Babylonian (Epic of Gilgamesh)

The "Deluge tablet" (tablet 11) of the Epic of Gilgamesh in Akkadian.

In the Babylonian Epic of Gilgamesh, toward the end of the He who saw the deep version by Sin-liqe-unninn (tablet 11), there are references to a great flood. The hero Gilgamesh, seeking immortality, searches out Utnapishtim (whose name is a direct translation into Akkadian of the Sumerian Ziusudra) in Dilmun, a kind of terrestrial paradise. Utnapishtim tells how Ea (equivalent of the Sumerian Enki) warned him of the gods' plan to destroy all life through a great flood and instructed him to build a vessel in which he could save his family, his friends, and his wealth and cattle. After the Deluge the gods repented their action and made Utnapishtim immortal.

Akkadian (Atrahasis Epic)

The Babylonian Atrahasis Epic (written no later than 1700 BC), gives human overpopulation as the cause for the great flood. After 1200 years of human fertility, the god Enlil felt disturbed in his sleep due to the noise and ruckus caused by the growing population of mankind. He turned for help to the divine assembly who then sent a plague, then a drought, then a famine, and then saline soil, all in an attempt to reduce the numbers of mankind. All these were temporary fixes. 1200 years after each solution, the original problem returned. When the gods decided on a final solution, to send a flood, the god Enki, who had a moral objection to this solution, disclosed the plan to Atrahasis, who then built a survival vessel according to divinely given measurements.
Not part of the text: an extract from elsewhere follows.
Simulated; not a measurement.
{"formula": "MgTaF6", "space_group": "C2/m", "property": "lattice thermal conductivity", "of": {"temperature_K": 300}, "method": {"name": "harmonic phonons by finite displacements in r²SCAN", "program": "Our DFT code for the forces and phonopy 4.13 for the interpolation, with our own scripts for the force constants and sums", "known_error": "In our tests of r²SCAN, 11 of 136 crystals with a measured structure had an imaginary mode, and in 7 crystals whose lowest mode was at 20i to 73i cm⁻¹, VASP's lay within 9 cm⁻¹ of it."}, "notes": ["Wavevectors q are in the reciprocal axes of the conventional cell.", "The values leave out spin–orbit coupling.", "The remaining notes are on the crystal's structure and ground state.", "The magnetic orders were compared without spin–orbit coupling, which is strong on Ta, and can change which is lowest.", "r²SCAN can choose the wrong magnetic order, or give one to a crystal that really has none."], "caution": "Some of these results are doubtful; see the notes after them.", "structure": {"cell": {"a": 8.987, "b": 5.749, "c": 5.218, "beta": 120.56}, "sites": [["Mg", "2a", 0, 0, 0], ["Ta", "2d", 0, 0.5, 0.5], ["F", "4i", 0.2453, 0, 0.3213], ["F", "8j", 0.0485, 0.2436, 0.7852]], "relaxed_in": "r²SCAN", "starting_structure": "a guess, made by putting other elements into a structure that a learned potential had relaxed, and scaling its cell"}, "values": {"conductivity_W_per_m_K": null}, "ground_state": {"method": "r²SCAN", "program": "our DFT code", "energy_above_hull_meV_per_atom": 74, "magnetic_order": "ferromagnetic", "kind_of_order_is_decided_in_this_method": false}, "notes_on_the_results": {"notes": ["No conductivity was calculated, since the Boltzmann equation needs every phonon to be real.", "There are imaginary modes at 2 of the 6 wavevectors that were calculated. The lowest calculated mode is 24i cm⁻¹ at the zone-boundary point q = (1, 0, 0). It has 100% of its kinetic energy on F. F moves furthest. So the crystal would probably distort at 0 K, unless zero-point motion prevents it. Heat can make such a structure stable, which harmonic phonons can't show.", "The remaining notes are on the crystal's structure and ground state.", "The crystal's relaxation began in space group Fm-3m with 8 atoms in the primitive cell, and didn't keep that symmetry.", "The magnetic order is undecided, since the lowest states are too close to rank with confidence.", "The gap depends on the order: in r²SCAN and on the same k-points, another state, with opposed spins and no net moment, has a gap that is 0.06 eV wider.", "Without a U, the gap in r²SCAN of a compound with moments on an open d shell can be several times too narrow."]}, "run_times": {"this_property": ["Our DFT code, r²SCAN single point, 69 runs (spin-polarised): from 9 s (8 atoms, 480 k-points) to 64 s (16 atoms, 240 k-points) on 16 vCPUs, summing to 36 min.", "Our DFT code, PBEsol+U single point, 3 runs (spin-polarised): from 11 s to 35 s (both of those: 32 atoms, 24 k-points) on 4 vCPUs, summing to 63 s.", "Our DFT code, PBEsol+U single point (32 atoms, 96 k-points, spin-polarised): 24 s on 16 vCPUs (Intel Xeon).", "Our DFT code, PBEsol+U search for the lowest filling of the orbitals (32 atoms, 9 k-points, spin-polarised, light settings): 5.5 min on 4 vCPUs (Intel Xeon).", "Our DFT code, PBEsol+U relaxation (32 atoms, 24 k-points, spin-polarised, 9 steps): 17 s on 16 vCPUs (AMD EPYC).", "Our DFT code, PBEsol+U single point with band energies (8 atoms, 336 k-points, bands at 150 k-points, spin-polarised): 11 s on 16 vCPUs (Intel Xeon).", "Our DFT code, PBEsol+U single point with band energies, 2 runs (8 atoms, 336 k-points, spin-polarised): 21 s (bands at 15 k-points) and 23 s (bands at 36 k-points) on 4 vCPUs (Intel Xeon).", "Our DFT code, PBEsol+U DFPT permittivity and Born charges with their ground state (8 atoms, 5×5×5 k-mesh, further k-points of its own for the field's response, spin-polarised): 14 s on 16 vCPUs (AMD EPYC).", "phonopy, phonon spectrum and thermal properties from given force constants (8 atoms): 3 s on 4 vCPUs (Intel Xeon).", "phonopy, phonon density of states from given force constants (8 atoms): 2 s on 4 vCPUs (Intel Xeon).", "Together these used 10 vCPU-hours."]}}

To prevent the other gods from bringing such another harsh calamity, Enki created new solutions in the form of social phenomena such as non-marrying women, barrenness, miscarriages and infant mortality, to help keep the population from growing out of control.

The god Chronos warned Xisuthrus of a coming flood, and Chronos ordered Xisuthrus to write a history and to build a boat measuring 5 stadia by 2 stadia to carry his relations, friends, and two of every kind of animal. The flood came, rose, and killed everyone except those in the boat. After the floodwaters subsided, Xisuthrus sent birds out from the boat, and all of them returned. He sent them out a second time, and they returned with their feet covered in mud. He sent them out a third time, and the birds did not return. The people left the boat and offered sacrifices to the gods. Xisuthrus, his wife, daughter, and the pilot of the boat were transported to live with the gods.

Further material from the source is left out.